HTTP server capable of serving local and external models

Motivation

Typical model deployement requires to build and maintain many backends, even possibly as many backends as there are models. The goal of this server is to have single, centralized server, capable of running a variety of models. The server runs each request asynchronously and returns the model’s output. Models can be reached by stdout/stdin or http requests.

How to build a request and access a model

Models are accessed by building a JSON request to the server. The implemented models must respond with JSON. To send a JSON query to a model, POST or GET to address:port/{REQUESTTYPE}/{OPERATION}?id={yourmodelid}, where yourmodelid is the model id and {REQUESTTYPE} can be either post or get.

An example of a prediction request would be:

127.0.0.1:8080/post/predict?id=myverygoodmodel

The supported operations for each model are explained down below.

How do models respond

Models have to parse the POST or GET request content (if any) coming from the server and send back the response to the server.

Supported operations

There are currently 3 supported operations for the models:

  • predict: Used at inference/generation time
  • getlogs: Returns the log in json format
  • cleanlogs: Cleans the log.
  • addmodel: Add a new model to the server (not supported yet) These operations are specified in the operation argument of the request.
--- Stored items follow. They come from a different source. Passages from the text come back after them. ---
Properties predicted by machine learning for materials that may not exist (not calculations):

When bilayer VPSe4 is calculated with ML-r2SCAN+rVV10 (remark: this method failed a lab check), the W$_{sep}$ is 0.27 J/m2. We ran ML-r²SCAN on the (310) surface of GdScIn2 [Cmcm] and found that its WF is 3.7 eV.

Machine-learning estimates for possibly hypothetical materials (not first-principles results).

Calculations on a neutral Sn vacancy in UPd5Sn2 (space group I4/mmm) (Sn-rich) with ML-r²SCAN yield an energy of formation of 1.12 eV.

Estimates, from a fitted model

Columns: ML-estimated elastic constant C13 [GPa]; ML-estimated volume per atom [Å³]
TlAlS2 is 18.5 24.1
GdCl3O12 is 22.4 13.39
aluminum monoselenide is 10.6 24.3
CaNi(CO3)2 is 71 10.37
Cd0.2In0.8 is 36.5 25.2
SrMg(CO3)2 is 55 11.31
barium bromide chloride is 21.9 31.3
SiSe5B2 is 10.6 23.6
TaAlTe4 is 15.5 29.0
LiYCl4 is 19.4 23.9
FeSi2TiO7 is 93 11.10
Co5Ga3 is 121 11.96
Mg0.97Mn0.03O2H2 is 8.6 8.18
LiMn [P-6m2] is 22.5 16.08
TlAgS2 [I-4m2] is 46.7 24.9
Er0.95Y0.05 is 23.4 30.6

ScTa4C4 (310) (space group I4/m, tetragonal) by ML-DFT (r2SCAN) => work function 3.63 eV
Mg2Al18NiO30 (space group P6322) by ML-DFT (r2SCAN) => electronic permittivity 3.14
amorphous Si61Pd28Ta11 oxide by ML-r²SCAN+rVV10 (remark: a learned potential made the glass) => density 3.75 g/cm³
P-3m1 TiS2(0001) on P-3m1 PtS2(0001) by ML-r²SCAN+rVV10 with HSE06 band edges => valence offset (film less substrate) 0.04 eV
amorphous 55.3TiO2·23Ta2O5·8.6Al2O3·13.2SiO2 by ML-DFT (r2SCAN) (remark: a learned potential made the glass) => static dielectric constant 17.4
Ba2SnO3 (space group P21/c), (011) surface by ML-DFT (r2SCAN) => surface energy 0.49 J/m²
Sr2GaPtZn (space group Imm2, orthorhombic) by ML-DFT (r2SCAN) => energy of formation -0.64 eV per atom
MgTe2(110) [Pa-3] on HfO2(101) [P42/nmc] by ML-r²SCAN+rVV10 (remark: this method failed a lab check) => work of separation 0.78 J/m²
crystalline CdBe on amorphous Al2O3 by ML-DFT (r2SCAN) (remark: a learned potential made the glass; this method failed a lab check) => effective work function 3.85 eV
β-Al1.25In0.25Ga0.5O3/β-Al1.25In0.5Ga0.25O3 heterostructure, strained to β-Al1.5In0.5O3 (001) by an ML model of a dielectric-dependent hybrid + spin-orbit coupling (remark: this method failed a lab check) => hole barrier from the first layer into the second -0.12 eV
In0.1875Ga0.8125As0.5625P0.4375/Al0.8125Ga0.1875As0.125P0.875 heterostructure, strained to GaAs (001) by ML-HSE06 + spin-orbit coupling (remark: this method failed a lab check) => hole barrier from the first layer into the second 0.57 eV
BaEr2CoO5 (space group Pnma), (001) surface, from the bulk band edges by ML-hybrid DFT (HSE06) (remark: 4f levels left out) => ionization potential 4.86 eV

How to implement a model and extend the AI backend

The server is simple to extend. To use a new type of model, it is enough to implement the Sender interface:

type Sender interface {
    send(body []byte, qt queryType, options ...any) (Json, error) // Send data to the model.
} This interface is used to communicate with the model. The arguments `qt` and `options` can be left untouched, they are used .

How to add a new model during runtime

This feature is not implemented (yet!). To register during runtime a new model, a POST request must be sent with the model id and explicit type (HttpModel, SubprocessModel).
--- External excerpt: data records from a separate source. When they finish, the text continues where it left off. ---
Approximate values from a learned model for possibly hypothetical materials (not calculations):

Crystal	Space group	Case	Method	Remark	Result
CuGeGaC3	I-42d	-	ML-r²SCAN	-	estimated bandgap 0.2 eV
Cr$_3$Ga/GaN (0001) interface	-	-	ML-r²SCAN with HSE06 band edges	this method failed a lab check	n-SBH 0.7 eV
Au$_2$Ga$_4$PaTa	P3m1	-	ML-r²SCAN+rVV10	-	modulus of rigidity 48 GPa
SrErCuS3	Cmcm	(010) surface	ML-r²SCAN	4f levels left out	ionization potential 2.7 eV
Cl$_5$K$_2$MgRb	Immm	-	ML-HSE	-	estimated bandgap 6.0 eV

An example of a new model request would be:

127.0.0.1:8080/post/addmodel?id=myverygoodmodel?type=httpmodel?dest="127.0.0.1:8888"

What types of model are used

Currently, only models served through HTTP are used. Subprocess models (i.e. models running as subprocesses of the server) will be added.

Current limitations

As said previously, the current limitations are no new model during runtime and at the moment only the HttpModel are available. Both of these restrictions should be lifted soon.